The houses on McMaster Street were also among the first late Victorian industrial terraces in Belfast to be built to new housing and planning regulations specifically intended to improve living standards for working class people. They were among the first such terraces supplied with running water and flushable toilets, made possible by a new city drainage system, and gas was piped into each house for lighting — a significant improvement over the more squalid early Victorian housing typical of the period. Electricity was not introduced to the street until the 1930s.
No. 46 first appears on the fourth edition Ordnance Survey map for Belfast, surveyed in 1920–21, which shows both terraces of McMaster Street as complete. The Belfast Street Directories indicate that the western terrace (Nos. 1–37) and Nos. 6–14 on the eastern terrace were constructed in 1898 and 1899, while the remainder of the eastern terrace, including Nos. 16–52, was not completed until 1908. No. 46 therefore falls within that later phase. The land on which the street was built was wedge-shaped, meaning that the terraced plots progressively narrowed towards the southern end of the street; as one of the southernmost houses, No. 46 consequently has a considerably smaller rear yard than properties further north.
The architect J. Frazer and Son (also referred to as John Frazer and Sons) was active from the 1890s into the early twentieth century and also designed similar terraced streets in Belfast including Chadwick Street, built in 1899, and Meadowbank Place.
The first recorded occupant of No. 46 was Andrew Haire, a plumber, who took possession in 1908 when the eastern terrace was completed. In 1908 the house was valued at £8 and was let by John McMaster, who owned the land on the south side of the Newtownards Road. By the end of the Annual Revisions in 1930 the value remained at £8, rising to £11 at the First General Revaluation of Northern Ireland in 1935. By the Second General Revaluation, which ran from 1956 to 1972, the value had increased to £12, at which level it remained until the close of the revaluation period. Ownership of the street had by that point passed from John McMaster to an L. McMaster, whose precise relationship to the original owner is unknown.

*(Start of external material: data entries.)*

Learned estimates of DFT results for materials that may not exist

a-S-Sc-Sb-Te (32 at.% Sc, 8 at.% Sb and 7 at.% Te, balance S) by ML-r²SCAN+D3 (remark: a learned potential made the glass) => energy of formation (E_form) -1.24 eV per atom
Hg3Cu2Zn4GeTe2S8 in No. 31 by ML-r²SCAN+rVV10 => κL (avg., isotopically pure, 300 K, r2SCAN-BTE) 1.09 W m-1 K-1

| Crystal | Method | Remark | Result |
|---|---|---|---|
| Hg0.625Mg0.375Se0.125Te0.875/Cd0.8125Mg0.1875Te on Cd0.4375Mg0.5625Te(001) | ML-HSE06 + spin-orbit coupling | this method failed a lab check | electron barrier from the first layer into the second 0.71 eV |
| monolayer GeSe in contact with Ni(111) | ML-r2SCAN+rVV10 | - | unrelaxed work of separation 2.09 J/m² |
Values estimated by a neural network for known or invented materials (not first-principles results)

ML-r²SCAN+rVV10 with HSE06 band edges gives interstitial Fe in KNaTe in Pnma (in the growth that favours it most) (remark: further charges may be stable) a midgap formation energy of 2.38 eV.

# Learned estimates of DFT results for materials that may not exist

Calculations on the In0.0625Al0.5Ga0.4375As–Hg0.625Cd0.375Se heterointerface, pseudomorphic on InP(001) with ML-HSE06+SOC (remark: this method failed a lab check) yield a conduction-band edge of Hg0.625Cd0.375Se above that of In0.0625Al0.5Ga0.4375As of -1.30 eV.

With ML-HSE06+SOC, we obtain for the In0.1875Ga0.8125As0.625P0.375–In0.4375Al0.3125Ga0.25P heterointerface, pseudomorphic on GaAs(001) (remark: this method failed a lab check) a conduction-band edge of In0.4375Al0.3125Ga0.25P above that of In0.1875Ga0.8125As0.625P0.375 of 0.19 eV.

Calculations on the In0.3125Ga0.6875As–GaAs0.8125P0.1875 heterointerface, pseudomorphic on InP(001) with ML-HSE06+SOC (remark: this method failed a lab check) yield a conduction-band edge of GaAs0.8125P0.1875 above that of In0.3125Ga0.6875As of 0.29 eV.

Calculations on the In0.4375Ga0.5625Sb–In0.375Al0.625Sb heterointerface, pseudomorphic on In0.875Al0.125As(001) with ML-HSE06+SOC (remark: this method failed a lab check) yield a conduction-band edge of In0.375Al0.625Sb above that of In0.4375Ga0.5625Sb of 0.41 eV.

With ML-HSE06+SOC, we obtain for the In0.0625Al0.25Ga0.6875N–Al0.875Ga0.125N heterointerface, pseudomorphic on Al0.1875Ga0.8125N(0001) (remark: this method failed a lab check) a conduction-band edge of Al0.875Ga0.125N above that of In0.0625Al0.25Ga0.6875N of 1.05 eV.

Calculations on Al0.3125Ga0.6875As0.875Sb0.125/In0.0625Al0.9375As0.9375Sb0.0625 on Al0.75Ga0.25As(001) with ML-HSE06+SOC (remark: this method failed a lab check) yield a conduction-band edge of In0.0625Al0.9375As0.9375Sb0.0625 above that of Al0.3125Ga0.6875As0.875Sb0.125 of -0.13 eV.

With ML-HSE06+SOC, we obtain for the Zn0.1875Cd0.8125Se–In0.625Ga0.375As heterointerface, pseudomorphic on Zn0.125Cd0.875Se(001) (remark: this method failed a lab check) a conduction-band edge of In0.625Ga0.375As above that of Zn0.1875Cd0.8125Se of -0.28 eV.

Calculations on In0.125Al0.6875Ga0.1875P/Al0.875Ga0.125As0.9375P0.0625 on GaAs(001) with ML-HSE06+SOC (remark: this method failed a lab check) yield a conduction-band edge of Al0.875Ga0.125As0.9375P0.0625 above that of In0.125Al0.6875Ga0.1875P of 0.27 eV.

With ML-HSE06+SOC, we obtain for Cd0.4375Mg0.5625S0.9375Se0.0625/GaAs0.5625P0.4375 on GaAs(110) (remark: this method failed a lab check) a conduction-band edge of GaAs0.5625P0.4375 above that of Cd0.4375Mg0.5625S0.9375Se0.0625 of 0.19 eV.

Calculations on the Zn0.0625Cd0.9375Te–Hg0.6875Mg0.3125Te heterointerface, pseudomorphic on GaSb(110) with ML-HSE06+SOC (remark: this method failed a lab check) yield a conduction-band edge of Hg0.6875Mg0.3125Te above that of Zn0.0625Cd0.9375Te of -0.50 eV.

Calculations on the InAs0.0625P0.9375–Hg0.5Cd0.5S0.625Se0.375 heterointerface, pseudomorphic on In0.1875Ga0.8125P(001) with ML-HSE06+SOC (remark: this method failed a lab check) yield a conduction-band edge of Hg0.5Cd0.5S0.625Se0.375 above that of InAs0.0625P0.9375 of -0.84 eV.

With ML-HSE06+SOC, we obtain for the In0.625Al0.375P–GaAs0.6875P0.3125 heterointerface, pseudomorphic on In0.125Ga0.875As(110) (remark: this method failed a lab check) a conduction-band edge of GaAs0.6875P0.3125 above that of In0.625Al0.375P of -0.30 eV.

Machine-learning estimates (not first-principles results)

Task: estimate the ML-r²SCAN result for In₇Ge₂Te₂ in Imm2.
Answer: worst-axis ρ0λ 55 ×10⁻¹⁶ Ω m²

Task: estimate the ML-r²SCAN result for Mg₄PdSb in C2/m.
Answer: worst-axis ρ0λ 28.1 ×10⁻¹⁶ Ω m²

Task: estimate the ML-r²SCAN+rVV10 result for TiPt₂TeI₂ in P2₁/m.
Answer: worst-axis ρ0λ 418 ×10⁻¹⁶ Ω m²

Q: What does ML-r²SCAN give for ErZnSc in P-62m?
A: The worst-axis ρ0λ is 75 ×10⁻¹⁶ Ω m².

Q: What does ML-r²SCAN give for In₈Pd₃Rh₉Au₈ in Pmm2?
A: The worst-axis ρ0λ is 28.8 ×10⁻¹⁶ Ω m².

Q: What does ML-r²SCAN give for Ni₅Pd₃ in Cmmm?
A: The worst-axis ρ0λ is 8.0 ×10⁻¹⁶ Ω m².

Task: estimate the ML-r²SCAN+rVV10 result for La4AsS2 in Cmcm.
Answer: worst-axis ρ0λ 53 ×10⁻¹⁶ Ω m²

Task: estimate the ML-r²SCAN result for Ca₂Au₃InMn₄ in P4̄m2.
Answer: worst-axis ρ0λ 37.3 ×10⁻¹⁶ Ω m²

Compound	Symmetry	System	Method	Remark	Result
non-crystalline Te0.85Sb0.08Se0.07	-	-	ML-r2SCAN+rVV10	a learned potential made the glass	dens. 5.74 g cm⁻³
FH16Si21V	No. 2	-	ML-r2SCAN+rVV10	-	conduction-band effective mass 2.45 m0
tetragonal CsN3(100) covered by cubic VN(100)	-	-	ML-r2SCAN+rVV10	this method failed a lab check	work of separation per unit area 0.51 J/m²
LaCo2F7	P21/c	at 300 K	ML-r2SCAN+U	-	lattice thermal conductivity κ_pure of isotopically pure material 1.79 W/mK
Ga4Bi3RhO11	Fmmm	-	ML-r2SCAN+U	-	effective mass (holes) 2.52 m0
RbLi2ScCl6	R-3	-	ML-r2SCAN+rVV10	-	conduction-band effective mass 11.8 m0
ClCs2F3Pb	No. 38	-	ML-r²SCAN	-	conduction-band effective mass 0.72 m0
1L-PdSe2 in contact with Ru(10-11)	-	-	ML-r2SCAN+rVV10	-	unrelaxed interfacial cleavage energy 4.43 J/m²
amorphous Al57B34Si9 oxide	-	-	ML-r2SCAN+rVV10	a learned potential made the glass	Young's modulus 100 GPa
O6Rh2SiZn	No. 57	-	ML-r²SCAN	-	predicted bandgap 1.46 eV
F6SrZr	No. 166	yttrium dopant on a zirconium site	ML-HSE06	further charges may be stable	(+/0) thermodynamic transition level above the valence band edge 0.58 eV
Ba2K2O6	No. 199	T = 300 K	ML-r²SCAN	-	lattice thermal conductivity κ_pure of isotopically pure material 1.28 W/mK
O4Sn2Zr	No. 135	-	ML-HSE06	-	shear elastic modulus 24.2 GPa
non-crystalline Ta0.89Ti0.11Ox	-	-	ML-r2SCAN+rVV10	a learned potential made the glass	dens. 7.19 g cm⁻³
(111) AlSb2Zr surface	No. 38	-	ML-BEEF-vdW, on RPBE's structures	-	E_ads(O) from BEEF-vdW -1.59 eV
Fe(110) on Sr-ended SrHfO3(101) (orthorhombic perovskite structure)	-	-	ML-r2SCAN+rVV10 with HSE06 band edges	-	n-type Schottky barrier 1.97 eV
(001) Er3Ga8Pd3 surface	No. 71	-	ML-r²SCAN	-	r²SCAN adsorption energy of H -0.33 eV
1L-MoSSe (Se side down) in contact with RhTe2	-	-	ML-r2SCAN+rVV10	-	unrelaxed interfacial cleavage energy 0.32 J/m²
CsInO8Te2	No. 121	-	ML-r²SCAN	-	effective mass (holes) 4.9 m0
(112) C8H19ClGaN surface	No. 2	-	ML-r2SCAN+rVV10	-	specific surface energy 0.11 J/m²
GaTe3Y	No. 36	-	ML-HSE06	-	ion-clamped dielectric constant 7.99
(10-12) BCaPt2 surface	No. 180	-	ML-r²SCAN	-	work function φ 3.66 eV
Au3Ca5	No. 140	neutral vacant gold site, μ_Au at the Au-rich limit	ML-r²SCAN	-	E_f 1.99 eV
K2MnPuS4	No. 10	-	ML-r2SCAN+rVV10	-	conduction-band effective mass 9.8 m0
Estimates, from a fitted model

# ML-estimated Debye temperature θ_D [K]; ML-estimated incompressibility [GPa]; ML-estimated room-temperature thermal conductivity [W/mK]; ML-estimated highest Γ-point phonon frequency [cm⁻¹]
Mo5P0.5B2.5 (#140) 520 293 23.6 616
Ge2S5Se3Si2 240 24.7 2.36 528
SSnZr 360 110 20.1 295
Ni0.85V1.8Nb0.2Se4 270 82 2.25 308
Cs2HgSe4Si 120 17.0 0.394 470
Ge3PrRh 300 101 18.9 273
Te0.9S0.1 150 20.0 1.25 221
O4RhCa2 430 141 3.65 659
Cu4PZr 340 143 16.8 354
FeOSe2Y 250 68 1.95 478
Cl2O7Ti2 300 28.0 2.19 1050
As4CdIn4S 230 58 4.82 293
K0.85Tl0.15 97 4.86 27.7 127
Sr0.85Li0.15MnO3 480 128 2.33 719
Al9Co2V 510 118 11.2 421
NbNiP 470 213 8.1 446
ClPd 170 35.2 5.7 324
Ti2.94Zr0.06AlCN 720 188 20.1 660
SrCo2Ga9 320 80 31.8 291
C2DyO2 350 94 5.8 2103
Mn0.6Pd0.4Nb3S6 320 84 2.73 428
Gd4NiSc 180 44.3 2.09 177
AlCo3N 500 210 17.5 584
SrCu13 320 113 106 260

| formula | symmetry | functional | result |
|---|---|---|---|
| TiO(SO3) | I-4 | ML-r²SCAN+U | estimated band gap 2.23 eV |
| Ba5Er4Nb6Te7 | Pm-3m | ML-r²SCAN | resistivity at 300 K 85 μΩ cm |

A fitted model's guesses for materials that may not exist (not calculations):

| Crystal | Method | Specific interfacial energy [J m⁻²] |
|---|---|---|
| Ti/InGaAs2 (001) Schottky contact | ML-DFT (r2SCAN) | -1.04 |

# Output of a DFT surrogate for real and hypothetical materials (not simulated directly)

At the ML-r2SCAN level, Rh2Pt10Pd2BiF (I4/mmm, no. 139) shows an E_f of -0.11 eV per atom.
According to ML-r2SCAN with HSE06 band edges, ErBi on diamond(001) (remark: this method failed a lab check; 4f levels left out) has an n-SBH of 4.37 eV.
At the ML-r2SCAN level, the (110) surface of CdGaAsS (Pca21) (from the bulk band edges) shows a valence band maximum below the vacuum level of 5.48 eV.
At the ML-r2SCAN level, Al7Tl6KS14 (R-3, no. 148) (temperature: 300) shows a directionally averaged lattice thermal conductivity κl at room temperature for a monoisotopic composition (Peierls–Boltzmann equation, r2SCAN) of 0.37 W/(m K).
At the ML-r2SCAN level, the (100) surface of Ce6MgN8 (Fm-3m) shows a γ_surf of 0.77 J/m^2.
At the ML-r2SCAN level, the TiPt2Ge (011) surface (Imm2, no. 44) shows a work function Φ of 4.63 eV.
At the ML-r2SCAN+rVV10 level, amorphous Ge47Si40Nb13 oxide (remark: a learned potential made the glass) shows an energy of formation from the elements of -2.36 eV per atom.
At the ML-r2SCAN with hybrid band edges, after melting in r2SCAN level, a film of a-SiZrO4 on Si (remark: this method failed a lab check) shows a band offset CBM(SiZrO4) − CBM(Si) of 1.76 eV.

A Mr James Lecky, a joiner, was recorded as occupant in the 1918 Belfast Street Directory and continued to reside there until his death sometime in the 1930s, after which his widow, Mrs Elizabeth F. Lecky, took possession and remained until her own death in 1970 at the age of 82. The house subsequently passed to a Ms Violet Surgenor, who resided there during the 1980s and 1990s.
During the Second World War, McMaster Street survived the 1941 Belfast Blitz, in which Luftwaffe raids on the nearby shipyards caused significant destruction to buildings and residential terraces along the Newtownards Road. In the 1970s the wider Ballymacarrett area underwent extensive redevelopment during which many comparable red brick terraces were demolished. McMaster Street survived intact and was listed in 1987. In 1994 the neighbourhood was designated a conservation area by the Department of the Environment, with criteria established to ensure that any additions to the terrace remain in keeping with the original design and fabric of the Victorian street.